My index has 80 million documents, all of which are small - one 1000 char text
field and a bunch of 30-50 char fields. Got 24G ram allocated to the jvm on a
brand new server.
I have one field in my schema which represents a city name. It is a non
standardized free text field, so you have problems like the following
HOUSTON
HOUSTON TX
HOUSTON, TX
HOUSTON (TX)
I would like to facet on this field and thought I could apply some tokenizers /
filters to modify the indexed value to strip out stopwords. To tie it all
together I created a filter that would concatenate all of the tokens back into
a single token at the end. Here's my field definition from schema.xml
<fieldType name="portCity" class="solr.TextField">
<analyzer>
<tokenizer class="solr.StandardTokenizerFactory"/>
<filter class="solr.StandardFilterFactory"/>
<!-- stopwords common across all fields -->
<filter class="solr.StopFilterFactory"
words="stopwords.txt" enablePositionIncrements="true"/>
<!-- stopwords specific to port cities -->
<filter class="solr.StopFilterFactory"
words="portCityStopwords.txt" enablePositionIncrements="true"/>
<filter
class="solr.RemoveDuplicatesTokenFilterFactory"/>
<!-- pull tokens all together again -->
<filter
class="com.tradebytes.solr.ConcatenateFilterFactory"/>
</analyzer>
</fieldType>
The analysis seems to be working as I expected and the index contains the
values I want.
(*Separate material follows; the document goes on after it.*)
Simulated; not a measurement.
{"formula": "BeCl2", "space_group": "Ibam", "property": "relaxed structure and ground state", "method": {"name": "MS2", "program": "VASP 6.6.1", "in_general": "The crystal is relaxed with density functional theory in VASP, a plane-wave PAW code, using MS2, a meta-GGA functional, with spin. DFT starts from a learned potential's guess (PET-MAD or PET-OMat) where that lies near the starting structure, and from the starting structure too where the guess goes far. A few collinear magnetic orders are tried wherever a moment survives, and the relaxation keeps the starting symmetry unless such an order lowers it. All this is at 0 K, for perfectly ordered crystals, without zero-point energy, spin–orbit coupling, a Hubbard U or long-range dispersion forces. VASP gives the energies, forces and stresses, and our own optimiser moves the atoms and the cell, with the stress corrected for the finite cutoff. In our tests, runs on one structure settled in states up to 0.17 eV per atom apart, and volumes were up to 8% too small."}, "structure": {"cell": {"a": 5.636, "b": 10.326, "c": 5.233}, "sites": [["Be", "4a", 0, 0, 0.25], ["Cl", "8j", 0.1934, 0.1057, 0]], "relaxed_in": "MS2", "starting_structure": "a measured one from the Crystallography Open Database", "before_relaxation": {"space_group": "Ibam", "cell": {"a": 5.285, "b": 9.807, "c": 5.227}, "sites": [["Be", "4a", 0, 0, 0.25], ["Cl", "8j", 0.207, 0.1117, 0]]}}, "values": {"volume_Å3_per_atom": 25.38, "density_g_per_cm3": 1.74, "formation_energy_eV_per_atom": -1.546, "band_gap_eV": 7.18, "least_direct_gap_eV": 7.37, "magnetic_order": "none"}, "measured": ["Measured at an unlisted temperature: a = 5.285 Å, b = 9.807 Å and c = 5.227 Å (Zhurnal Neorganicheskoi Khimii 45, 1619, 2000; COD 1526848). The relaxed volume is 12.4% larger. In the measured cell, the relaxed fractional coordinates put every atom within 0.10 Å of its measured place."], "notes_on_the_results": {"notes": ["Relaxed BeCl₂: space group Ibam, 6 atoms in the primitive cell, 25.38 Å³ per atom, 1.74 g/cm³", "Neighbours: Be has 4 Cl at 2.02 Å [BeCl₄ tetrahedron, angles 99 to 115°]. Cl has 2 Be at 2.02 Å (81° apart). The shortest Be–Be distance is 2.62 Å.", "The strongest bonds, judged by their lengths, form chains, and the shortest contact between those is Cl–Cl at 4.02 Å.", "Formation energy: −1.546 eV per atom, from hcp Be (space group P6_3/mmc) and Cl₂ molecules.", "Magnetism: no moments survive from a start with parallel spins.", "Band gap (MS2): 7.18 eV, indirect, from a point near k = (0.53, 0, 0) to Γ. The least direct gap is 7.37 eV, at Γ. Here k is in the reciprocal axes of the conventional cell."]}, "run_times": {"this_calculation": ["VASP, MS2 single point (6 atoms, 32 k-points, spin-polarised, light settings): 29 s on 4 vCPUs (AMD EPYC).", "The learned potential PET-OMat, finite-difference Hessian to precondition DFT's relaxation, 2 runs (6 atoms): 8 to 9 s each on 4 vCPUs.", "VASP, MS2 relaxation, 2 runs (6 atoms): 86 s (32 k-points, 5 steps) and 2.2 min (128 k-points, 3 steps) on 4 vCPUs.", "VASP, MS2 single point with band energies (6 atoms, 72 k-points, bands at 97 k-points): 3.1 min on 4 vCPUs (AMD EPYC).", "Together these used 30 vCPU-minutes."]}}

However when I facet on this field the query returns in
typically around 30s, versus sub-second when I just use a solr.StrField. I
understand from the lists that the method that solr uses to create the facet
counts is different depending on whether the field is tokenized vs not
tokenized, but I thought I could mitigate that somewhat by making sure that
each field only had one token.
Is there anything else I can do here? Can someone shed some light on why a
tokenized field takes longer, even if there is only one token per field? I
suspect I am going to be stuck with implementing custom field translation
before loading but was hoping I could leverage some of the great filters that
are built in with solr / lucene. I've played around with fieldcache but so far
no luck.
BTW love solr / lucene, great job!
Thanks,
Simon